Sneers directed over the decades by governments and media against “Health and Safety” as the apogee of unnecessary and intrusive bureaucratic meddling, set the stage for the Grenfell Tower tragedy. One does not have to be particularly cynical about human nature to realise that some businesses, noting the dismissive attitude of the state to its own regulations, will conclude that nobody who matters will mind if it breaks a few of them.
But there is an even more destructive aspect to this contempt for state supervision that marks a big difference between government attitudes today and in 1940. For centuries after the end of the 17th century, Britain had a more efficient and better organised state than its rivals in the rest of Europe. This was the outcome of decades of civil conflict in Britain and Ireland, though not all parts of the state apparatus were equally effective, the navy being much better run than the army. It was state power as much as free trade and the industrial revolution sustained the British role in the world.
It is a tradition that has taken a long time to die. Britain was never going to retain its imperial status after 1945, but neoliberal rhetoric about shrinking the state has been deeply damaging in a country that was never big or strong enough to afford too many mistakes. I was periodically stationed in the Middle East, Russia and the US in the years after 1980 and in all these places one could sense the decay of British state institutions. Visiting British politicians were astonishingly ignorant of the local political landscape. British embassies abandoned diplomacy and turned into trading posts. Britain’s reliance on its relationships with the US and the EU became ever more pronounced. This may not have mattered too much until British voters decided to discard the European crutch and President Trump devalued the US crutch by retracting the US role in the world.
Some of this decline was inevitable and some was self-inflicted. The political and media elite often compensated for these failings by disappearing into a world of comforting fantasies, as in the failed British military interventions in Iraq and Afghanistan. It became the norm to blame all the disasters on Tony Blair, but in both these wars, and later in Libya and Syria, there was a pervasive lack of interest in what was going wrong and how it might be put right.

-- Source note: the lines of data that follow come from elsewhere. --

- GeS2 (space group P42/nmc), Cu substitutional on Ge (Cu_Ge), 1 in 8: rev-vdW-DF2 (remark: doubtful) total spin moment per cell 0.261 μB, max. atomic spin moment m_s 0.060 μB
- Nb3VAu2 (space group Amm2): DFT-r2SCAN average distance between V and its 12 nearest neighbours 2.886 Å
- Hf4AlGe7 (space group C2): DFT-r2SCAN unit-cell edge length a 5.336 Å, unit cell dimension b 5.336 Å, lattice parameter c 15.13 Å
- MgV2ZrO6 (space group R3), Ti substitutional on vanadium (Ti_V) (site 1 of 2), 1 in 8: HISS calculated HOMO-LUMO gap 2.500 eV, total spin moment per cell 15 μB, max. atomic spin moment m_s 2.345 μB
- MoCoSi (space group F-43m), (110) surface, 9.7 Å film: DFT-PBEsol magnetization M 0.00 μB per atom
- Ru3P2 (space group P-3m1), neutral Ru-on-P antisite defect (Ru_P), 30-atom cell: DFT (LDA) density of states within about 0.4 eV of the Fermi energy 0.593 states/eV per atom
- HfNb2MoC4 (space group C2/m), (010) surface, 6.3 Å film: HSE12s (remark: doubtful: it includes the strain energy of another functional's geometry) surface energy σ 3.21 J/m2
- Zr4AuGa (space group P4/mcc), neutral vacancy on the Zr sublattice (V_Zr), 24-atom cell, from the pure elements: DFT-r2SCAN E_f 2.98 eV
- Cs2Ni3S4 (space group Fmmm), (110) surface, 10.1 Å film: DFT-PBEsol max. atomic spin moment m_s 0.498 μB
- HfSn2S3Se3 (space group P3m1): DSH calculated maximum bandgap in the neighbourhood of the Fermi energy 1.518 eV, calculated HOMO-LUMO gap 1.518 eV
- orthorhombic CaZrO3, Pb substitutional on Ca (Pb_Ca), 1 in 8: r2SCAN0 calculated maximum bandgap in the neighbourhood of the Fermi energy 5.711 eV, calculated HOMO-LUMO gap 5.711 eV
- Mg3Y3PtGa2 (space group P31m), neutral vacancy on the Y sublattice (V_Y), 27-atom cell, from the pure elements: r2SCAN+SOC (remark: doubtful: it includes the strain energy of another functional's geometry) E_f 3.66 eV
- CrAlF6 (space group R-3), neutral Cu interstitial (Cu_i), 32-atom cell, from the pure elements: DFT-PBEsol E_f 3.39 eV
- BaSrGeAs2 (space group P21): HSEsol strong-absorption onset (α = 10 μm⁻¹) 1.572 eV, optical reflectivity at a wavelength of 589 nm 34.85 %, optical constant n at 589 nm 3.614, optical constant k at λ = 589 nm 0.949, optical constant n at 193 nm 1.534, optical constant k at λ = 193 nm 1.993
- rock-salt NpS, (001) surface, 8.1 Å film: MVS density of states within about 0.2 eV of the Fermi energy 1.400 states/eV per atom, electron spin polarization in an energy window around E_F 77.36 %, max. atomic spin moment m_s 3.858 μB
- SiO2 (space group P212121), Be substitutional on Si (Be_Si) (site 2 of 2), 12.5% Be: DFT-r2SCAN unit-cell edge length a 6.728 Å, unit cell dimension b 6.962 Å, lattice parameter c 7.269 Å, ⟨d_NN⟩ (dopant site, 4-fold coordination) 1.589 Å, volumetric strain based on volume per atom -1.067 %
- SrRhZn, (100)-oriented film, about 9 Å thick (on the ordered crystal's own axes): DFT-HSE06 (remark: doubtful) density of states within about 0.2 eV of the Fermi energy 0.234 states/eV per atom
- LaYMg5Cd (space group P4/mmm): r2SCAN+D3(BJ) formation energy per atom -0.15 eV/atom
- kesterite Cu2ZnSnS4, Pt substitutional on Cu (Pt_Cu) (site 2 of 2), 1 in 8: SG4 calculated HOMO-LUMO gap 0.000 eV
- Sc2SbAsS6 (space group Pm): rVV10 B_0 38 GPa
- ZrAuIn (space group P63/mmc): DFT-PBEsol single-crystal elastic constant C33 211.3 GPa, single-crystal elastic constant C44 27.54 GPa, polycrystalline Poisson's ratio ν (Hill average) 0.366, polycrystalline longitudinal sound velocity 3.952 km s⁻¹, transverse acoustic velocity v_T in polycrystalline form 1.815 km s⁻¹, Debye temperature (elastic) 224.5 K
- hexagonal WN (space group P-6m2), Co substitutional on W (Co_W), 1 in 18: MS0 (remark: doubtful: it includes the strain energy of another functional's geometry) ΔE_sub -1.42 eV
- BaIrGaO6 (space group P312): MACE-MPA-0 (machine-learned potential) formation energy per atom -1.62 eV/atom
- WPt5Cu4 (space group P4/mmm), (110) surface, 3.9 Å film: DFT-r2SCAN surface energy σ 2.19 J/m2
Simulation summary

r2SCAN ΔSCF gives the F_i-Te_Si complex in diamond cubic Si (charge +1, atom: Te with 4 Si at 2.60 to 2.87 Å, part of the defect) (remark: such values missed their lab check, which had only other elements; one k-point can split like atoms by about 0.3 eV) a ΔEB(Te 3d) relative to Te_Si (q = +2) of -0.65 eV, an initial-state contribution to the Te 3d core-level shift relative to substitutional Te on the Si site in charge state +2 of -0.71 eV and a core-hole screening contribution to the Te 3d binding-energy shift with respect to substitutional Te_Si with charge +2 of 0.06 eV.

| crystal | symmetry | system | functional | surface energy [J/m²] |
|---|---|---|---|---|
| ZrTe | P-6m2 | (11-20) surface | DFT-r2SCAN | 1.1 |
clean Si(001)-(2×1) surface, band of the antisymmetric Si-Cl stretch of Cl bonded to Si (2 modes per cell) at the reacting site after the step SiHCl3(g) → SiCl3* + H* (at the two atoms of one dimer (bare Si and bare Si)), 2.4 nm² surface cell / rev-vdW-DF2 (remark: not checked against measurements; the product may have lower forms) / IR intensity per cell with the field normal to the surface 47 km/mol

For a nation that so often is mocked and mocks itself for being too absorbed in its triumphs in the First and Second World Wars, the British are surprisingly ignorant of the causes of their past success. Whatever its military fortunes, the British state machine used to be better organised and more effective than its allies and opponents and its ability to create powerful alliances useful to itself was unmatched. Self-interested denigration of the state as a sort of super-parasite over the past 30 years has helped dissipate these strengths. The well-organised calm of my mother’s ARP control room under Paddington in 1940 was incomparably better than the chaotic state response to Grenfell Tower.